Local Neighbourhoods

Tidbits and snippets

By 24 March 2024No Comments

Send us your tidbits and snippets

Sometimes described as a small piece of interesting information, or a small dish of pleasant-tasting food, we at Eastsider News think that tidbits is a good description of those curious morsels of information that our readers send us from time to time.

We hope you enjoy them as much as we do.  We also invite you to share with us those fascinating bits and pieces you may come across in unexpected places.  Please email your fun facts, curious discoveries or other esoteric snippets of information to us at eastsidernews1@gmail.com.  And don’t forget, small is the operative word in a tidbit – preferably less than 250 words.

A cryptic warning – Cave Idus Maritae

Gill Bell

This Latin phrase, beautifully drawn in chalk on the pavement, appeared at the Canterbury Sports Ground in March this year. Most people, including me, rushing to catch a train or heading for the tennis courts, gave it a puzzled look but thought no more about it. It wasn’t until I glanced at the calendar that light dawned. It was 15 March, and the sign was warning us ‘Beware the Ides of March’.

The phrase comes from Shakespeare’s Julius Caesar, when a soothsayer warned Caesar to beware the fifteenth of Mech. He ignored the warning and was assassinated. This marked a turning point in the history of Rome.

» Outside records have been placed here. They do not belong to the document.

Calculated properties

Formula  Symmetry  System  Functional  Remark  Result
GaAlNAs  P3m1, No. 156  -  LAK  -  density of states within about 0.4 eV of the Fermi energy 0.056 states/eV per atom
A15 Ti3Ir  Pm-3n, No. 223  Fe_{Ir} center, 1 in 8  DFT-PBE  -  density of states within about 0.4 eV of the Fermi energy 1.374 states/eV per atom; spin polarisation in the vicinity of the Fermi level -0.15 %; total magnetization of the cell 0.133 Bohr magnetons; maximum site-projected spin moment 0.285 Bohr magnetons
TiTaNbC3  P3m1  -  MS2  -  density of states within about 0.4 eV of the Fermi energy 0.319 states/eV per atom
ordered HfSe1.5Te0.5  P3m1, No. 156  -  MS2  -  density of states within about 0.4 eV of the Fermi energy 0.163 states/eV per atom
NbP2O7  Pa-3  -  DFT (LDA)  doubtful  density of states within about 0.4 eV of the Fermi energy 0.416 states/eV per atom
Ce  Fm-3m, No. 225  -  r²SCAN+SOC  -  density of states within about 0.4 eV of the Fermi energy 2.354 states/eV per atom
D019 WCo3  -  substitutional vanadium on the W site, 1 in 6  DFT-PBE  doubtful: the average over energy may be far from the value at the Fermi level itself, and can even change the other way  density of states within about 0.4 eV of the Fermi energy 0.839 states/eV per atom; spin polarisation in the vicinity of the Fermi level -10.05 %
TaNbMn4  F-43m  neutral Nb vacancy, 24-atom cell  DFT-PBEsol  -  density of states within about 0.4 eV of the Fermi energy 1.392 states/eV per atom; maximum site-projected spin moment 0.001 Bohr magnetons
RuPtRh2Ni2  C2/m, No. 12  -  DFT-PBEsol  -  density of states within about 0.4 eV of the Fermi energy 1.576 states/eV per atom; energy of mixing ΔE_mix (reference states: RuRh3Ni2 and RuPt3Ni2, both in space group C2/m) -6.881 meV/atom
TiAl3  C2/m  neutral Ti-on-Al antisite (next to 7 Al and 5 Ti), 24-atom cell  DFT-PBEsol  -  density of states within about 0.4 eV of the Fermi energy 0.678 states/eV per atom
TaWMo2P4  Cm, No. 8  -  DFT-PBE  -  density of states within about 0.4 eV of the Fermi energy 0.461 states/eV per atom
NbS2  P63/mmc, No. 194  -  PBE+D3(BJ)  doubtful  density of states within about 0.4 eV of the Fermi energy 0.678 states/eV per atom
ordered Zr0.5Ti0.5GeSi  P2, No. 3  Hf_{Ti} center (10-fold site), 16.7% Hf  DFT-PBE  -  density of states within about 0.4 eV of the Fermi energy 0.367 states/eV per atom
TiMoS4  P-6m2, No. 187  Mo_{Ti}^{0} center, 24-atom cell  GFN1-xTB (tight binding)  doubtful: it relaxed to a cell whose proportions differ from the given one's by over 8%  density of states within about 0.4 eV of the Fermi energy 0.464 states/eV per atom
IrCo3  P-6m2, No. 187  -  DFT-PBE  -  density of states within about 0.4 eV of the Fermi energy 1.163 states/eV per atom; spin polarisation in the vicinity of the Fermi level -26.24 %; maximum site-projected spin moment 1.710 Bohr magnetons
SnGeSi  P3m1, No. 156  -  MS2  -  density of states within about 0.4 eV of the Fermi energy 0.043 states/eV per atom
SnSi2Ge3  P3m1, No. 156  V_{Si}^{0} center (site 2 of 2), 24-atom cell  WC  -  density of states within about 0.4 eV of the Fermi energy 0.230 states/eV per atom
HfZrTiN3  P3m1, No. 156  B_{N} center (next to 3 Hf and 3 Zr), 1 in 12  DFT-PBEsol  -  density of states within about 0.4 eV of the Fermi energy 0.341 states/eV per atom
Pt3Au  Pm-3m, No. 221  -  DFT-PBEsol  -  density of states within about 0.4 eV of the Fermi energy 1.052 states/eV per atom; Voigt–Reuss–Hill shear modulus 65.04 GPa; modulus of elasticity (Hill average) 180.1 GPa; Poisson's ratio (Voigt–Reuss–Hill average) 0.385; speed of sound (longitudinal, polycrystalline) 4.062 km/s; shear sound speed (polycrystalline) 1.758 km/s
ordered Mo0.5W0.5Te2  -  2D slab  AM05  -  density of states within about 0.4 eV of the Fermi energy 0.260 states/eV per atom
Ni3Zn  Pm-3m, No. 221  Cu_{Zn} center, 25% Cu  SCAN  -  density of states within about 0.4 eV of the Fermi energy 0.858 states/eV per atom; spin polarisation in the vicinity of the Fermi level -52.11 %; total magnetization of the cell 5.959 Bohr magnetons; maximum site-projected spin moment 0.522 Bohr magnetons
SnSiGe2S4Se4  Pm  neutral S vacancy (next to 1 Ge and 2 Si), 24-atom cell  r²SCAN+rVV10  doubtful  density of states within about 0.4 eV of the Fermi energy 0.090 states/eV per atom
TiTaSi4  Amm2, No. 38  V_{Si}^{0} center (site 3 of 4), 30-atom cell  DFT-PBEsol  -  density of states within about 0.4 eV of the Fermi energy 0.318 states/eV per atom
Hf2Ti2NbN5  Cm, No. 8  -  DFT (LDA)  -  density of states within about 0.4 eV of the Fermi energy 0.374 states/eV per atom
Zr2Ti2CN3  R3m, No. 160  -  DFT-r2SCAN  -  density of states within about 0.4 eV of the Fermi energy 0.331 states/eV per atom
AgCuNiSn  Pm, No. 6  In_{Ag} center (next to 2 Ag, 2 Cu, 4 Ni and 4 Sn), 25% In  DFT-r2SCAN  -  density of states within about 0.4 eV of the Fermi energy 0.396 states/eV per atom
ZrHfGe2Si2  C2  -  MS2  -  density of states within about 0.4 eV of the Fermi energy 0.327 states/eV per atom
HfSeTe  -  Sb_{Se} center in a sheet, 14.3% Sb  DFT (LDA)  -  density of states within about 0.4 eV of the Fermi energy 0.221 states/eV per atom
VGeH  P-6m2, No. 187  -  MS2  -  density of states within about 0.4 eV of the Fermi energy 0.405 states/eV per atom
AlCu  P-6m2, No. 187  V_{Al}^{0} center, 36-atom cell  DFT-PBE  doubtful  density of states within about 0.4 eV of the Fermi energy 0.228 states/eV per atom
Ti3Co3Si2Ge  P-6, No. 174  -  WC  -  density of states within about 0.4 eV of the Fermi energy 0.773 states/eV per atom; spin polarisation in the vicinity of the Fermi level 1.00 %; maximum site-projected spin moment 0.046 Bohr magnetons
BaSi2  P6/mmm, No. 191  Y_{Ba} center, 1 in 12  DFT-PBE  -  density of states within about 0.4 eV of the Fermi energy 0.518 states/eV per atom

compound & symmetry & case & method & remark & result \\
\hline
19H-SiC & P3m1, no. 156 & +0.75% biaxial strain parallel to (11-20) & DFT-r2SCAN & - & energy relative to the unstrained cell 2.024 meV/atom; mean in-plane stress, positive in tension 4.247 GPa \\
In3GaPAs3 & Pmm2 & -1.5% uniaxial strain along [100] & LAK & - & energy relative to the unstrained cell 1.871 meV/atom; uniaxial stress, positive in tension -1.386 GPa \\
ZrTi3O8 & P-4m2 & +2.4% biaxial strain in the (001) plane & rigid-ion Morse (force field) & - & energy relative to the unstrained cell 14.48 meV/atom; mean in-plane stress, positive in tension 7.717 GPa \\
hafnium titanium nitride (Hf3TiN4) & Pm-3m, no. 221 & -1.2% [111] uniaxial strain & CHGNet 0.3.0 (machine-learned potential) & - & energy relative to the unstrained cell 0.592 meV/atom; uniaxial stress, positive in tension -1.406 GPa \\
Ta4CN & P312, no. 149 & (11-20) plane strained biaxially by +1.6%, remaining dimensions unchanged & PET-MAD-S 1.6 (machine-learned potential) & - & energy relative to the unstrained cell 12.29 meV/atom; mean in-plane stress, positive in tension 8.935 GPa \\
PbWS2Se2 & P2/m & -0.8% uniaxial strain along [001] & rev-vdW-DF2 & - & energy relative to the unstrained cell 0.289 meV/atom; uniaxial stress, positive in tension -0.583 GPa \\
CoNiSi4 & R-3m & +2% biaxial strain in the (10-10) plane & CHGNet 0.3.0 (machine-learned potential) & - & energy relative to the unstrained cell 2.625 meV/atom; mean in-plane stress, positive in tension 2.297 GPa \\
barium zirconium titanium oxide (Ba2ZrTiO6) & P4mm, no. 99 & -2% biaxial strain parallel to (110) & DFT-PBEsol & - & energy relative to the unstrained cell 10.78 meV/atom; mean in-plane stress, positive in tension -6.609 GPa \\
scandium aluminum nitride (Sc5AlN6) & C2/m, no. 12 & +1% biaxial strain parallel to (001) & SevenNet-0 (machine-learned potential) & - & energy relative to the unstrained cell 2.521 meV/atom; mean in-plane stress, positive in tension 3.559 GPa \\
SnSi3C4 & P-43m, no. 215 & -2.4% [111] uniaxial strain & MACE-MPA-0 (machine-learned potential) & - & energy relative to the unstrained cell 7.455 meV/atom; uniaxial stress, positive in tension -8.515 GPa \\
hcp Ni & P63/mmc, no. 194 & -0.8% biaxial strain parallel to (11-20) & ADP (force field) & - & energy relative to the unstrained cell 1.194 meV/atom; mean in-plane stress, positive in tension -2.170 GPa \\
Mo3CrS4Se4 & P3m1 & -1.6% uniaxial strain along [11-20] & rVV10 & - & energy relative to the unstrained cell 2.751 meV/atom; uniaxial stress, positive in tension -2.826 GPa \\
Sb6SeTe8 & Cm, no. 8 & sheared by +2.4% between the [010] and [001] axes & PBE+D3(BJ) & - & energy relative to the unstrained cell 2.396 meV/atom; shear stress 1.022 GPa \\
CsCl-type RuAl & - & (111) plane strained biaxially by +2%, remaining dimensions unchanged & CHGNet 0.3.0 (machine-learned potential) & - & energy relative to the unstrained cell 13.47 meV/atom; mean in-plane stress, positive in tension 7.744 GPa \\
lanthanum aluminum oxide (LaAlO3) & Imma, no. 74 & +2.4% biaxial strain parallel to (001) & DFT-PBE & - & energy relative to the unstrained cell 14.56 meV/atom; mean in-plane stress, positive in tension 8.381 GPa \\
Zr5CuPb3 & P63/mcm & +1% biaxial strain in the (10-10) plane, other dimensions held & EAM (force field) & - & energy relative to the unstrained cell 2.616 meV/atom; mean in-plane stress, positive in tension 1.512 GPa \\
antifluorite Na2Se & Fm-3m & -1% biaxial strain in the (110) plane & PET-OMat-S (machine-learned potential) & - & energy relative to the unstrained cell 0.704 meV/atom; mean in-plane stress, positive in tension -0.432 GPa \\
Mg2SSe & P-4m2, no. 115 & -2% biaxial strain parallel to (001) & DFT-PBEsol & - & energy relative to the unstrained cell 2.833 meV/atom; mean in-plane stress, positive in tension -0.962 GPa \\
Hf3Ru3As2P & P-6 & +3% biaxial strain in the (11-20) plane & PET-MAD-S 1.6 (machine-learned potential) & - & energy relative to the unstrained cell 27.57 meV/atom; mean in-plane stress, positive in tension 9.010 GPa \\
SrCaPbTiO6 & I-4 & -0.75% biaxial strain in the (001) plane & DFT-PBE & doubtful: it includes the strain energy of another functional's geometry & energy relative to the unstrained cell 5.751 meV/atom \\
Sn3SiO8 & Cmmm, no. 65 & +3% [001] uniaxial strain & SevenNet-0 (machine-learned potential) & - & energy relative to the unstrained cell 9.032 meV/atom; uniaxial stress, positive in tension 8.371 GPa \\
silver bismuth chloride (AgBiCl4) & - & sheet, +2% uniaxial strain along the shortest lattice vector & DFT-PBEsol & - & energy relative to the unstrained cell 1.250 meV/atom; uniaxial stress, positive in tension 0.475 N/m \\
NiAs-type BaO & P63/mmc & -1.6% uniaxial strain along [1-100] & SevenNet-l3i5+D3(BJ) (machine-learned potential) & - & energy relative to the unstrained cell 1.327 meV/atom; uniaxial stress, positive in tension -1.260 GPa \\
ZnSiPAs & R3m, no. 160 & -1% biaxial strain parallel to (0001) & SevenNet-l3i5 (machine-learned potential) & - & energy relative to the unstrained cell 1.307 meV/atom; mean in-plane stress, positive in tension -1.009 GPa \\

I was charmed that this piece of historical trivia had found its way on to our suburban streets. It carried the whiff of intrigue, of dread and of fateful warnings fulfilled. I found it amazing that two millennia later this date still had an impact.

The present-day 15 March passed without incident, but I wonder what further warnings our local Banksy might have for us. Beware the Eve of Hallows, perhaps, when childish monsters roam our streets?

With memories of Shakespeare and Latin from schooldays.

Snippets from Box Hill

Thank you to Box Hill Historical Society for letting us publish these bits and pieces that their archivist Helen Harris has found on her research adventures.  To learn more about the society, please click here.

From The Argus, 2 August 1938.

A recommendation from the public works committee that the council press for the erection of a new police station at Box Hill was adopted last night by the Box Hill Council. It was decided to point out to the Chief Secretary (Mr Bailey) that Box Hill residents as taxpayers contributed directly to Government revenue and should not be required to make any further contribution through the council. At a previous meeting the council received a letter from the Chief Secretary asking what amount it was prepared to contribute towards the cost of a new police station.

From The Argus, 31 August 1938.

Mrs Weber, MLA, informed the Box Hill Council at its last meeting that the Public Works Dept. would shortly repair and renovate the Box Hill police station. The department said that it appeared from correspondence that the Council was not prepared to contribute towards the cost of a new police station which the Council had suggested should be built. The town clerk (Mr. Cole) said that he understood that two additional rooms and a small lobby would be built in brick.